The science tells us that in the not-too-distant future the ice cap upon which Santa lives will melt away and since the jolly old elf will need new digs, I’ve got the place for him: Svalbard. Yes, you guessed it, the small archipelago in the Arctic that constitutes the northern most part of Norway. The snow-covered islands known at the “Land of the Polar Bear” are sparsely populated and would be a great place for him and his family to set up shop. If you want to scout it out before the real estate goes through the roof because of the introduction of big Kringle money, here is what to see and do.
Have you ever wanted to go see polar bears? Svalbard has thousands, and plenty of experts to guide you.
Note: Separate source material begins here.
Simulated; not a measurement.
{"formula": "V3Ga", "space_group": "Pm-3n", "property": "sound speeds, the Debye temperature, and rough estimates of the thermal conductivity", "method": {"name": "Christoffel's equation for sound, starting from the crystal as relaxed in optB88-vdW", "program": "VASP 6.6.1", "run_in": "optB88-vdW", "by_quantity": ["Debye temperature, longitudinal speed of sound, transverse speed of sound: optB88-vdW, from the elastic constants"], "in_general": "The elastic constants, from strained cells in the ground state's own method, give the speeds and the Debye temperature. Cahill's model gives the conductivity of a glass, and Slack's formula a rough one for the crystal, with no scattering calculated and the anharmonicity guessed from Poisson's ratio. In our test on 51 measured crystals, with r²SCAN's elastic constants, Slack's was typically off by a factor of 2.6, either way. The ground state's own program gives the stresses. Our own scripts fit the elastic constants to them, and apply the published formulas."}, "structure": {"cell": {"a": 4.768}, "sites": [["V", "6c", 0.25, 0, 0.5], ["Ga", "2a", 0, 0, 0]], "relaxed_in": "optB88-vdW", "starting_structure": "a calculated one from the Materials Project"}, "values": {"longitudinal_sound_speed_of_a_polycrystal_in_km/s": 5.25, "shear_sound_speed_of_a_polycrystal_in_km/s": 1.27, "Debye_mean_of_the_sound_speeds_in_km/s": 1.44, "highest_sound_speed_in_any_direction_in_km/s": 5.32, "lowest_sound_speed_in_any_direction_in_km/s": 1.14, "acoustic_impedance_of_a_polycrystal_in_MRayl": 35.8, "Debye_temperature_from_the_elastic_constants_in_K": 180, "least_lattice_thermal_conductivity_at_300_K_by_Cahill's_model_in_W/(m_K)": 0.67, "lattice_thermal_conductivity_at_300_K_by_Slack's_formula_in_W/(m_K)": null}, "notes_on_the_results": {"notes": ["Sound, from the elastic constants by VASP's optB88-vdW: in a polycrystal 5.25 km/s lengthwise and 1.27 in shear, from a bulk modulus of 173 GPa, a shear modulus of 11.0 GPa and a density of 6.82 g/cm³. Its acoustic impedance is 35.8 MRayl.", "The three waves' speeds in km/s are 5.32, 1.14 and 1.14 along a. Over all directions they range from 1.14 to 5.32.", "Debye temperature: 180 K, from a mean speed of 1.44 km/s, which is over the single crystal's directions and weights the slowest waves most.", "Cahill's model gives 0.67 W/(m K) at 300 K for the conductivity that its lattice would have as a glass, which is roughly the least that it could have.", "In optB88-vdW it is a metal, whose electrons carry and scatter heat, so Slack's estimate is left out."]}, "run_times": {"this_calculation": ["The learned potential PET-OMat, finite-difference Hessian to precondition DFT's relaxation, 2 runs (8 atoms): 8 s each on 4 vCPUs (Intel Xeon).", "VASP, optB88-vdW relaxation in a fixed cell for the elastic constants, 2 runs (8 atoms, 14×14×14 k-mesh): 18 min (4 steps) and 33 min (5 steps) on 16 vCPUs (AMD EPYC).", "Together these used 14 vCPU-hours."]}}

The best and safest way to see the wildlife seems to be on a wildlife cruise around Spitsbergen, the largest island of the archipelago. The small ice-reinforced cruise ships take you along a jagged coastline covered in nesting birds, deep fjords and towering mountains. In the water surrounding the island you’ll see walrus, harp seal and the white beluga whale. On the pack ice you can watch families of polar bear hunting and bathing in the 24-hour sun of the arctic summer. I found a few tour operators like Polar Quest, Voyage Trek Travel and National Geographic Expeditions that specialize in small group wildlife tours.
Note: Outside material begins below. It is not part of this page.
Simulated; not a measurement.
{"formula": "YZnAl3", "space_group": "I4mm", "property": "Bader charges", "method": {"name": "r²SCAN, with Bader's analysis of the density", "program": "our DFT code", "known_error": "In our tests on over 100 crystals, our DFT code's and VASP's mean charges of an element differed by 0.01 e in the median, and by about 0.3 e at most, in perchlorates, where our DFT code's match a calculation with all the electrons."}, "notes": ["Sites are numbered by element in the order of the structure's list, and are given only where an element's atoms differ by 0.05 e or more.", "A Bader charge is not an oxidation state: in a salt it's usually smaller, and in an alloy it also counts how the atoms share the space.", "Our own script averages the atoms' charges, and gives any maximum of the density on a bond between two like atoms of a non-metal or metalloid to those atoms.", "Electrons between the atoms, as in an electride, count as an atom's unless the density has a maximum there."], "structure": {"cell": {"a": 4.141, "c": 10.963}, "sites": [["Y", "2a", 0, 0, 0], ["Zn", "2a", 0, 0, 0.3894], ["Al", "2a", 0, 0, 0.6073], ["Al", "4b", 0, 0.5, 0.2554]], "relaxed_in": "r²SCAN", "starting_structure": "a calculated one from the Alexandria database"}, "values": {"mean_charges_e": {"Y": 1.59, "Zn": -2.19, "Al": 0.2}, "charges_of_unlike_sites_e": {"Al1": -0.45, "Al2": 0.53}, "mean_basin_volumes_Å3": {"Y": 17.1, "Zn": 26.7, "Al": 16.8}}, "ground_state": {"method": "r²SCAN", "program": "our DFT code", "energy_above_hull_meV_per_atom": 33, "magnetic_order": "none"}, "run_times": {"this_property": ["Our DFT code, r²SCAN single point with Bader charges (5 atoms, 864 k-points): 9 s on 4 vCPUs (AMD EPYC)."]}}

If you really want to get an up-close look at the island interior I suggest sledding. No, not pulled by reindeer, but by dogs, loveable dogs that love to run. The idea of standing on the back of a sled or sitting in the front of one as you move nearly silently across the ice and snow sounds exhilarating to me. The companies seem to have some differing requirements, but you don’t need to be in top shape to have fun. You just need to be prepared to handle the cold because the temperature can still drop below freezing in the middle of the summer. I found two companies on the web that seem to offer nice packages Spitzbergen Travel and Nordic Visitor.
When you are finished your arctic adventuring and to get back to civilization, spend some time in the administrative center of Svalbard, Longyearbyen. The town of 2,800 people has hotels, restaurants, nightlife and if that isn’t enough to get you to visit, it’s also home to the Airship Museum. A whole museum dedicated to (in my opinion) one of the most elegant ways to travel. The Spitbergen Airship Museum chronicles the history of airship exploration of the arctic. I know, it sounds awesome.
I will admit a trip to the arctic isn’t on our list of destinations anytime soon, but it is one of those dream trips we’d, (or maybe just me because Amanda’s dislike of anything cold), like to do before we die. Besides, who doesn’t dream of finding Santa’s workshop?